October 16, 2013
“Theology” by Paul Lawrence Dunbar, “Tableau” by Countee Cullen and Frankenstein by Mary Shelley all focus on different aspects of society; religion, race, and appearance, that cause separation amongst others. Although these pieces of literature were written many years apart, these aspects of separation are still present within society today. These three authors reflect on how these aspects of society, religion, race, and appearance, cause separation and conflict within society.
Paul Lawrence Dunbar’s “Theology” focuses on the speaker and neighbor’s separation due to their religious beliefs. The style of the poem can help the reader understand the difference between the two beliefs; the speaker’s belief being in the first stanza and the neighbor’s beliefs accounted for in the second stanza. This difference in the religious views separate them distinctively, but when the speaker’s states “there is a hell, I’m quite as sure; for pray, If there were not, where would my neighbors go?” he insinuates that he is superior to his neighbors. This disconnection in status makes it hard for the separation between the two viewpoints to ever be brought together.
“Tableau” by Countee Cullen accounts for the separation amongst races. This poem reflects upon the reaction a town has when seeing a black and a white boy walking together, linked in arms. It is expected by society for those of different races to be separate, “And here the fair folk talk, indignant that these two should dare in unison to walk”. When these two boys walk together, they are judged for their behavior as it is expected of them to be separated in society. Not only is there a distinct separation between races being seen together, but also a distinct separation between how the races react to the situation. The African-American’s observe “from lowered blinds” where as the Caucasians “talk” and are more upfront about what is going on within society. These actions and reactions help the reader understand the complete separation that society feels is necessary between races.
Mary Shelley’s novel Frankenstein reflects upon the separation that attraction has and how the monster feels separated from the outside world because of his ugly and unattractive appearance. After Victor Frankenstein’s monster runs away, he is alienated by anyone in which he comes across because of his appearance. Society places a high importance on appearance and the way one looks and as seen in this novel, those who are considered ugly are often times are exiled and separated because of the way they look for it is different than what society expects.

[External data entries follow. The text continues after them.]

Calculated properties

We ran r²SCAN+D3(BJ) on TiV3In2Si2 (space group P3m1) and found that its N(E) within ~0.2 eV of E$_{F}$ is 0.472 states/eV per atom, its spin polarization near the Fermi level is -2.42 % and its largest single-site spin moment (m$_{max}$) is 0.771 μB.
When Ti2HfMoC4 (space group C2/m) (+1.5% biaxial strain in the (001) plane, other dimensions held) is calculated with r²SCAN+D3(BJ)-ATM+SOC, the N(E) within ~0.2 eV of E$_{F}$ is 0.329 states/eV per atom.
When the Co-Ag compound Co$_{4}$Ag (space group R-3m, rhombohedral) (keeping the Co$_{4}$Cu lattice) is calculated with r2SCAN meta-GGA, the N(E) within ~0.2 eV of E$_{F}$ is 0.637 states/eV per atom, the spin polarization near the Fermi level is -62.11 % and the largest single-site spin moment (m$_{max}$) is 1.887 μB.
We ran r²SCAN+rVV10+SOC on ZrTaSe2Te2 (space group P-3m1) (at 1 GPa) and found that its N(E) within ~0.2 eV of E$_{F}$ is 0.463 states/eV per atom.
We ran PBEsol+SOC on Mn$_{2}$Ge (manganese germanide) (space group P6$_{3}$/mmc, hexagonal) and found that its N(E) within ~0.2 eV of E$_{F}$ is 0.947 states/eV per atom, its largest single-site spin moment (m$_{max}$) is 2.204 μB and its maximum magnitude of the site-projected orbital moment is 0.044 μB.
We ran vdW-DF on the La-Ni-Pt-Sn compound LaNiPtSn$_{2}$ (space group P4/nmm, tetragonal) and found that its N(E) within ~0.2 eV of E$_{F}$ is 0.583 states/eV per atom.
We ran HSE03 on the Au-Ag-Sn compound Au$_{2}$Ag$_{2}$Sn$_{3}$ (space group Amm2, orthorhombic) (keeping the Ni$_{2}$Ag$_{2}$Sn$_{3}$ lattice) and found that its N(E) within ~0.2 eV of E$_{F}$ is 0.284 states/eV per atom.
When V2Co3Pt (space group C2) is calculated with r2SCAN meta-GGA (remark: doubtful), the N(E) within ~0.2 eV of E$_{F}$ is 0.935 states/eV per atom, the spin polarization near the Fermi level is -39.82 % and the largest single-site spin moment (m$_{max}$) is 1.682 μB.
When the Sr-Mg-Ag-In compound SrMgAg$_{2}$In$_{2}$ (space group P-3m1, trigonal) ((0001) biaxial strain, ε = -0.5%) is calculated with GGA-PBEsol, the N(E) within ~0.2 eV of E$_{F}$ is 0.425 states/eV per atom and the average of the two in-plane principal stresses (tension taken as positive) is -0.714 GPa.
When Lu2 O2 Sb1 (space group I4/mmm, tetragonal) is calculated with GGA-PBEsol, the N(E) within ~0.2 eV of E$_{F}$ is 0.121 states/eV per atom, the arithmetic mean of the Voigt and Reuss shear moduli is 38.99 GPa, the Hill-averaged Young's modulus is 101.2 GPa, the c$_{11}$ is 156.2 GPa, the c$_{12}$ is 82.07 GPa and the c$_{13}$ is 37.91 GPa.
We ran r2SCAN meta-GGA on Mn$_{3}$B$_{4}$ (manganese boride) (space group Immm, orthorhombic) ((010) biaxial strain, ε = -1%) and found that its N(E) within ~0.2 eV of E$_{F}$ is 0.330 states/eV per atom, its spin polarization near the Fermi level is 0.85 % and its largest single-site spin moment (m$_{max}$) is 2.304 μB. In the lab, unstrained Mn3B4 (Immm) shows an ordered moment of 2.92 μB (for Mn, the larger of two Mn sites' saturated moments, by neutron diffraction).
We ran rev-vdW-DF2 on 1T-TaS$_{2}$ (space group P-3m1, trigonal) (-1% uniaxial deformation along [11-20]) and found that its N(E) within ~0.2 eV of E$_{F}$ is 0.479 states/eV per atom, its mean Fermi speed is 5.457 10⁵ m/s, its E$_{strained}$ − E$_{unstrained}$ is 1.022 meV per atom and its uniaxial stress σ (positive in tension) is -1.686 GPa.
We ran r2SCAN meta-GGA on Al2 Se1 Te1 Zr2 (space group P4mm, tetragonal) ((110) biaxial strain, ε = +1%) and found that its N(E) within ~0.2 eV of E$_{F}$ is 0.625 states/eV per atom, its E$_{strained}$ − E$_{unstrained}$ is 1.366 meV per atom and its average of the two in-plane principal stresses (tension taken as positive) is 0.842 GPa.
We ran DFT-LDA on Hg1 P1 Sb1 (space group R3m, rhombohedral) (keeping the HgAsP lattice) (remark: doubtful: it relaxed to a cell whose proportions differ from the given one's by over 8%) and found that its N(E) within ~0.2 eV of E$_{F}$ is 0.333 states/eV per atom and its mean Fermi speed is 7.111 10⁵ m/s.
We ran HISS on the V-Sn-Pb compound V$_{6}$SnPb (space group Pm-3, cubic) (remark: doubtful: the cells may be in different spin or electronic states, so their differences needn't come from the stated change) and found that its N(E) within ~0.2 eV of E$_{F}$ is 0.589 states/eV per atom.
When the Mo-Co-Ag compound Mo$_{3}$Co$_{3}$Ag$_{2}$ (space group Pmm2, orthorhombic) is calculated with GGA-PBEsol, the N(E) within ~0.2 eV of E$_{F}$ is 1.081 states/eV per atom, the spin polarization near the Fermi level is -21.76 % and the largest single-site spin moment (m$_{max}$) is 1.456 μB.
We ran HSE06 hybrid DFT on the Cr-Mn-Co compound CrMn$_{2}$Co (space group Fm-3m, cubic) (remark: doubtful: the cells may be in different spin or electronic states, so their differences needn't come from the stated change) and found that its N(E) within ~0.2 eV of E$_{F}$ is 0.161 states/eV per atom, its spin polarization near the Fermi level is 99.68 % and its largest single-site spin moment (m$_{max}$) is 3.797 μB.
When PbSnZn2S4 (space group R3m) is calculated with DFT-LDA, the N(E) within ~0.2 eV of E$_{F}$ is 0.074 states/eV per atom.
When TiCoSi (titanium cobalt silicide) (space group P-62m, hexagonal) ((10-10) biaxial strain, ε = -3%) is calculated with TM, the N(E) within ~0.2 eV of E$_{F}$ is 0.747 states/eV per atom.
We ran r²SCAN+rVV10 on Hf5Bi4 (space group I4/m) (-1.6% biaxial strain in the (001) plane) and found that its N(E) within ~0.2 eV of E$_{F}$ is 1.079 states/eV per atom.
We ran HSE06 hybrid DFT on the Sc-Co-Al-Ga compound ScCoAlGa (space group Cmc2$_{1}$, orthorhombic) and found that its N(E) within ~0.2 eV of E$_{F}$ is 0.492 states/eV per atom.
When the Ti-Co-Al compound TiCo$_{4}$Al$_{3}$ (space group P4/mmm, tetragonal) ((110) biaxial strain, ε = +1.2%) is calculated with r2SCAN meta-GGA, the N(E) within ~0.2 eV of E$_{F}$ is 0.577 states/eV per atom, the E$_{strained}$ − E$_{unstrained}$ is 3.555 meV per atom and the average of the two in-plane principal stresses (tension taken as positive) is 4.369 GPa.
We ran vdW-DF on the Li-Zr-Pd-In compound LiZrPdIn (space group P4/nmm, tetragonal) (keeping the LiZrNiIn lattice) and found that its N(E) within ~0.2 eV of E$_{F}$ is 0.569 states/eV per atom.
When the Ir-Cu-Al compound IrCuAl$_{2}$ (space group Cmme, orthorhombic) (-0.8% uniaxial deformation along [010]) is calculated with GGA-PBEsol, the N(E) within ~0.2 eV of E$_{F}$ is 0.084 states/eV per atom, the E$_{strained}$ − E$_{unstrained}$ is 0.800 meV per atom and the uniaxial stress σ (positive in tension) is -2.445 GPa.
When TaFeAgO$_{6}$ (tantalum iron silver oxide) (space group P312, trigonal) (keeping the TaRuAgO$_{6}$ lattice) is calculated with r2SCAN meta-GGA, the N(E) within ~0.2 eV of E$_{F}$ is 0.362 states/eV per atom, the spin polarization near the Fermi level is 35.08 % and the largest single-site spin moment (m$_{max}$) is 2.649 μB.
We ran GGA-PBEsol on the Fe-Pt-Pd compound Fe$_{2}$Pt$_{3}$Pd$_{2}$ (space group C2/m, monoclinic) and found that its N(E) within ~0.2 eV of E$_{F}$ is 1.016 states/eV per atom, its spin polarization near the Fermi level is -26.93 % and its largest single-site spin moment (m$_{max}$) is 3.037 μB.
We ran PBEsol+SOC on CrMoN$_{2}$ (chromium molybdenum nitride) (space group P4/mmm, tetragonal) and found that its N(E) within ~0.2 eV of E$_{F}$ is 0.743 states/eV per atom, its largest single-site spin moment (m$_{max}$) is 2.270 μB and its maximum magnitude of the site-projected orbital moment is 0.036 μB.
We ran v2-sregTM on B1 CdO and found that its N(E) within ~0.2 eV of E$_{F}$ is 0.208 states/eV per atom and its mean Fermi speed is 2.156 10⁵ m/s.
We ran GGA-PBEsol on As1 Sc2 Te1 (space group R-3m, rhombohedral) and found that its N(E) within ~0.2 eV of E$_{F}$ is 0.455 states/eV per atom and its mean Fermi speed is 4.791 10⁵ m/s.
When the Mn-Co compound Mn$_{5}$Co (space group P-62m, hexagonal) is calculated with GGA-PBEsol, the N(E) within ~0.2 eV of E$_{F}$ is 1.225 states/eV per atom, the arithmetic mean of the Voigt and Reuss shear moduli is 153.2 GPa, the Hill-averaged Young's modulus is 395.0 GPa, the c$_{11}$ is 508.6 GPa, the c$_{12}$ is 245.8 GPa and the c$_{13}$ is 176.8 GPa.
When gamma-MoC (under +1.8% shear between [0001] and [11-20]) is calculated with r²SCAN+rVV10, the N(E) within ~0.2 eV of E$_{F}$ is 0.197 states/eV per atom, the mean Fermi speed is 5.815 10⁵ m/s, the E$_{strained}$ − E$_{unstrained}$ is 2.814 meV per atom and the σ$_{shear}$ is 4.856 GPa.
When InScSe$_{2}$ (indium scandium selenide) (space group P4/mmm, tetragonal) is calculated with GGA-PBEsol, the N(E) within ~0.2 eV of E$_{F}$ is 0.671 states/eV per atom, the mean Fermi speed is 5.099 10⁵ m/s, the arithmetic mean of the Voigt and Reuss shear moduli is 21.60 GPa, the Hill-averaged Young's modulus is 58.25 GPa, the c$_{11}$ is 95.52 GPa and the c$_{12}$ is 64.40 GPa.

I think that the expectations that society holds for people makes it hard for others to be more open and understanding and often times find it easier to be separated from those who are different from the norm, or what one considers the norm. Being involved in service learning, I have had to force myself to rethink what I consider the norm as I am put into a situation that is much different that one I am use to. When I first came to Loyola I was often times told to be careful of York Road and stay away from it if possible, a way of separating the Loyola community from one that is much different than it’s own. Being involved in service within a school on York Road, I have been able to move past this separating factor and allowing myself to see a new perspective. Tunbridge Elementary School is a much different community than one that I am accustomed to and the school itself does not have as many resources available to them. This opportunity has given me the chance to open my mind to what I have often times taken for granted and realize that separating myself from those who are different than me takes back from life in general. I think that society needs to learn to move past what separates different people in order to create a more united community.